Although analysts said the latest developments are unlikely to trigger a major military escalation, there was uncertainty Wednesday over how some of the smaller nations on China’s periphery might respond.

There was no immediate reaction from the government in Vietnam, where leaders have been among the most vocally opposed to Beijing’s activities in the South China Sea during recent years. Vietnamese leaders are usually wary of provoking a giant neighbor with which it shares over $60 billion of annual trade and maintains close ideological ties.

Still, tensions have grown increasingly heated over the sovereignty dispute.

More than 100 people gathered Wednesday in Hanoi to commemorate the 37th anniversary of Vietnam’s border war with China. Demonstrators at the rally were reportedly heard chanting the Vietnamese names of the South China Sea’s Paracel and Spratly island chains.
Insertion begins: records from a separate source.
Computed values

Crystal, Space group, System, Method, Result, experiment
BaGe, Cmcm, uniaxial strain ε = +2% along [100], PBE, atomic volume 34 Å^3/atom, unstrained BaGe (Cmcm): volume 32.45 Å³/atom (diffraction)
In2YAlN4, P3m1, -, HSE06@PBE, calculated smallest valence-to-conduction band gap at the same k-point 1.780 eV, -
hexagonal diamond Si, -, -, PBEsol, atomic volume 20 Å^3/atom, "Si (Fd-3m): volume 20.02 Å³/atom (298 K, diffraction)"
LaScO₃, R-3c, -, r2SCAN, electron band mass 1.20 m_e, -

DFT results

Within WC, In$_5$GaPSbAs$_4$ (Cm) is found to have a formation energy of -0.17 eV/atom.
Within SevenNet-0 (machine-learned potential), NiAs-type PtBi(10$\bar{1}$0) surface (thickness t = 15.1 Å) is found to have a surface energy of 0.46 J/m2.
Within PET-OMAD-S (machine-learned potential), GaSb(110) surface (thickness t = 4.3 Å) is found to have a surface energy of 0.46 J/m2.
Within DFT-PBEsol, hexagonal Gd$_2$O$_3$(0001) surface (thickness t = 5.8 Å) is found to have an ionization potential of 5.86 eV.
ordered NiGe$_{0.5}$Si$_{0.5}$(010) surface (Pmc2$_1$) (thickness t = 16.9 Å) was studied in DFT-PBEsol, where its density of states within about 0.2 eV of the Fermi level equals 0.436 states/eV per atom.
Within DFT-r2SCAN, a Si dopant on a P site (Si$_\text{P}$) in Li$_3$PS$_4$ (Fmm2) (at a (110) biaxial strain of -0.75% (ordered structure's axes), site fraction 1/4) (remark: doubtful: it includes the strain energy of another functional's geometry) is found to have a substitution energy of 0.18 eV.
The (10-10) surface of wurtzite InSb (P63mc) (8.1 Å film) was studied in DFT-PBE, where its surface energy equals 0.30 J/m2.
A neutral Sn-on-Ge antisite (Sn$_\text{Ge}$) in ordered ZnSn$_{0.5}$Ge$_{0.5}$O$_3$ (R3) (relative to the pure elements, supercell of 40 atoms) was studied in DFT-PBE, where its formation energy equals 0.10 eV.
Within DFT-PBEsol, HfSiO$_4$(010) surface (Cmmm) (thickness t = 6.5 Å) is found to have an electron affinity of 5.31 eV.
Within DFT-r2SCAN, bcc Fe is found to have a volume of 11.9 Å³/atom. In the lab, Fe (Im-3m) shows a volume of 11.76 Å³/atom (298 K, diffraction).
HfO$_2$(010) surface (P2$_1$2$_1$2) (thickness t = 10.3 Å) was studied in HSE06@PBE, where its electron affinity equals 1.56 eV. In experiments on HfO2 (phase not stated), the electron affinity is 2.5 eV.
Within HSE06@PBE, GaAl$_2$Sb$_3$(010) surface (Imm2) (thickness t = 19.8 Å) is found to have a calculated band gap of 1.15 eV.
{"compound": "Na4SnO3", "space_group": "Cc, no. 9", "method": "r²SCAN+rVV10", "G [GPa]": 25, "tensile modulus [GPa]": 63}
{"compound": "Ba5Cr5O14", "space_group": "P-3m1, no. 164", "method": "r²SCAN+U", "G [GPa]": 55, "tensile modulus [GPa]": 141}
{"compound": "LiRuO3", "space_group": "R3c, no. 161", "method": "r2SCAN meta-GGA", "G [GPa]": 99, "tensile modulus [GPa]": 247}
{"compound": "CdZnAlSbTe2", "space_group": "Cm", "method": "r2SCAN meta-GGA", "G [GPa]": 22, "tensile modulus [GPa]": 58}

Calculated properties

formula & space group & case & theory & calculated smallest direct gap [eV] & experiment \\
\hline
Sr₂GeSe₄ & Ama2 & -1.5% (001) biaxial strain & r²SCAN & 2.087 & unstrained Sr2GeSe4 (Ama2): band gap 2.0 eV (optical) \\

First-principles data

Within GGA-PBEsol, Lu2Co2O3Se2 [I4/mmm] (remark: not the ground state) is found to have an electronic DOS in a window of about ±0.2 eV centered on the Fermi energy of 0.655 states/eV per atom, a DOS spin polarization near E_F of -47.74 %, a shear modulus (VRH average) of 35.01 GPa, a Hill-averaged Young's modulus of 91.77 GPa, a second-order elastic constant C11 of 204.2 GPa and a second-order elastic constant C12 of 71.62 GPa.
Within LDA, HfTa2VO8 [C222] is found to have a magnetic moment per atom of 0.2 μB per atom.
Hf2Ti2Hg2AlGa [Pmm2] was studied in r²SCAN, where its formation energy from the elements equals -0.3 eV atom⁻¹.
C2H8CdI2N4O2 [P2_1/c] was studied in r2SCAN+D3(BJ) (remark: doubtful), where its hole eff. mass (directional harmonic avg.) equals 2.276 m_0.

First-principles data

CaSb2O4 in C2/m, electrons by HSE06 + spin-orbit coupling -> Seebeck coefficient at 300 K (doping 1e+18 per cm³) -583 μV/K, Seebeck coefficient at 300 K (doping 1e+19 per cm³) -385 μV/K, Seebeck coefficient at 300 K (doping 1e+20 per cm³) -192 μV/K, Seebeck coefficient at 300 K (doping 1e+21 per cm³) -53 μV/K
orthorhombic O1 Pb1 in Pnma, No. 62, at 300 kelvin by r2SCAN+rVV10 -> lattice thermal conductivity within one 100 nm grain (a) 0.64 W/(m K), lattice thermal conductivity within one 100 nm grain (b) 5.0 W/(m K), lattice thermal conductivity within one 100 nm grain (c) 3.6 W/(m K)
BiNbO4 in I41/a by HSE06 -> electronic permittivity 5.47, refractive index 2.34, birefringence 0.109, reflectance below the gap 0.161, electronic polarisability 11.5 Å³ per formula unit
orthorhombic Ba1 O4 Y2 in Cmcm, No. 63, free holes by HSE06 + spin-orbit coupling -> Seebeck coefficient at 600 K (doping 1e+18 per cm³) 818 μV/K, Seebeck coefficient at 600 K (doping 1e+19 per cm³) 620 μV/K, Seebeck coefficient at 600 K (doping 1e+20 per cm³) 422 μV/K, Seebeck coefficient at 600 K (doping 1e+21 per cm³) 226 μV/K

Calculations on Cd(pyrazine)(triazine)NbOF5 with r2SCAN-D4 yield a BE of CO2 of 47.8 kJ mol⁻¹, a BE of C2H2 of 48.4 kJ mol⁻¹ and a binding energy E_bind for Xe of 30.7 kJ mol⁻¹.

Computed values

DFT-LDA predicts that SnB2TiS6 (R-3) has an atomic volume of 18.8 A^3/atom. r2SCAN meta-GGA predicts that YRu2B2 (I4/mmm) has a density of states N(E) averaged over approximately EF ± 0.2 eV of 0.386 states/eV per atom, a G_Hill of 58.22 GPa, a Hill Young's modulus EH of 151.6 GPa, an elastic stiffness coefficient c11 of 277.6 GPa, an elastic stiffness coefficient c12 of 111.5 GPa and an elastic stiffness coefficient c13 of 53.59 GPa. DFT-LDA gives Zn5Se3STe (Cm) (+1% biaxial strain in the (001) plane) an atomic volume of 22.4 A^3/atom. HSE06 hybrid DFT predicts that PdGeS4 (P2/m) (at 2 GPa) has a theoretical bandgap of 0.68 eV. RPA@r2SCAN predicts that SrAl2H2 (P-3m1) (remark: doubtful: it includes the strain energy of another functional's geometry) has an E_f of -0.36 eV atom⁻¹. r2SCAN meta-GGA gives LiAgMgSiSe3Te (P1) a hole conductivity effective mass (directional harmonic mean) of 0.945 m₀. r2SCAN meta-GGA gives Rb2MgGeTe4 (I-42m) (+1.6% biaxial strain in the (100) plane) (remark: without LO-TO splitting) a highest phonon wavenumber at q = 0 (without LO–TO splitting) of 258 cm⁻¹. r2SCAN+D3(BJ)-ATM gives NiAs-type MgTe (P6_3/mmc) (+1.5% shear strain between [1-100] and [11-20]) a static dielectric constant ε0 of 17.4. Experiment gives unstrained MgTe (β, wurtzite, P63mc) a static permittivity of 6.1. r2SCAN meta-GGA gives In2Ga2AlP5 (R3m) a length of lattice vector a of 3.985 angstrom, a c lattice constant of 48.98 angstrom, a D_calc of 4.074 g/cm3 and an average nearest-neighbor distance of 2.397 angstrom. EAM (force field) predicts that C15 TiCo2 (Fd-3m) (remark: without LO-TO splitting) has a highest phonon wavenumber at q = 0 (without LO–TO splitting) of 414 cm⁻¹. PET-OMAD-S (machine-learned potential) gives SrAg2GaAl (Imm2) (remark: doubtful: it relaxed to a cell whose proportions differ from the given one's by over 8%) a G_Hill of 17.29 GPa, a Hill Young's modulus EH of 47.30 GPa, a ν (Hill average) of 0.368, a longitudinal wave velocity of the polycrystalline aggregate of 3.641 km/s, an aggregate shear-wave velocity VS of 1.664 km/s and a ΘD (elastic) of 201.5 K. DFT (PBEsol) gives Y4AgZn (P4/mmm) an E_f of -0.21 eV atom⁻¹.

* AuMn (Pm$\bar{3}$m): LDA (VWN) (remark: not the ground state) density of states within about 0.2 eV of the Fermi level 0.715 states/eV per atom, mean Fermi velocity 5.487 10⁵ m/s, spin polarisation near the Fermi level -54.07 %, largest spin moment on one atom 3.757 μB [experiment: AuMn (phase not stated): ordered moment = 4.6 μB (for Mn, neutron diffraction)]
* GeZrO$_{3}$ (P4mm): GGA-PBEsol volume 13.8 Å³ per atom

Vietnamese Prime Minister Nguyen Tan Dung made headlines at the start of this week’s summit with Mr. Obama by calling for a greater U.S. role in preventing Chinese militarization of the sea.

Mr. Obama did not explicitly mention China in his remarks on the South China Sea, but he offered an implicit reprimand by suggesting that Beijing’s construction of artificial islands and naval bases in the South China Sea is destabilizing the region.

China is not a member of ASEAN, and officials in Beijing often accuse Washington of using the bloc — which includes Vietnam, the Philippines and several other smaller nations — to expand the U.S. naval footprint in East Asia.

A joint statement issued by the U.S. and the ASEAN nations on Tuesday called for territorial disputes in the region to be resolved based on international law and “without resorting to the threat or use of force.”

Some analysts believe China’s increasing military presence in the South China Sea could be the prelude to a Beijing-controlled air defense zone there.

The missile deployment “reinforces the view that China intends to exert growing control in these international waters, including potentially by declaring an Air Defense Identification Zone,” Rory Medcalf, head of the National Security College at the Australian National University, told the Reuters news agency.

Fox News reported Tuesday evening that images from civilian satellite firm ImageSat International show two batteries of eight surface-to-air missile launchers on Woody Island, as well as a radar system.

The missiles arrived in the past week, and a U.S. official said they appeared to show the HQ-9 air defense system, which has a range of 125 miles and would pose a threat to any airplanes flying close by, the report said.

This article is based in part on wire service reports.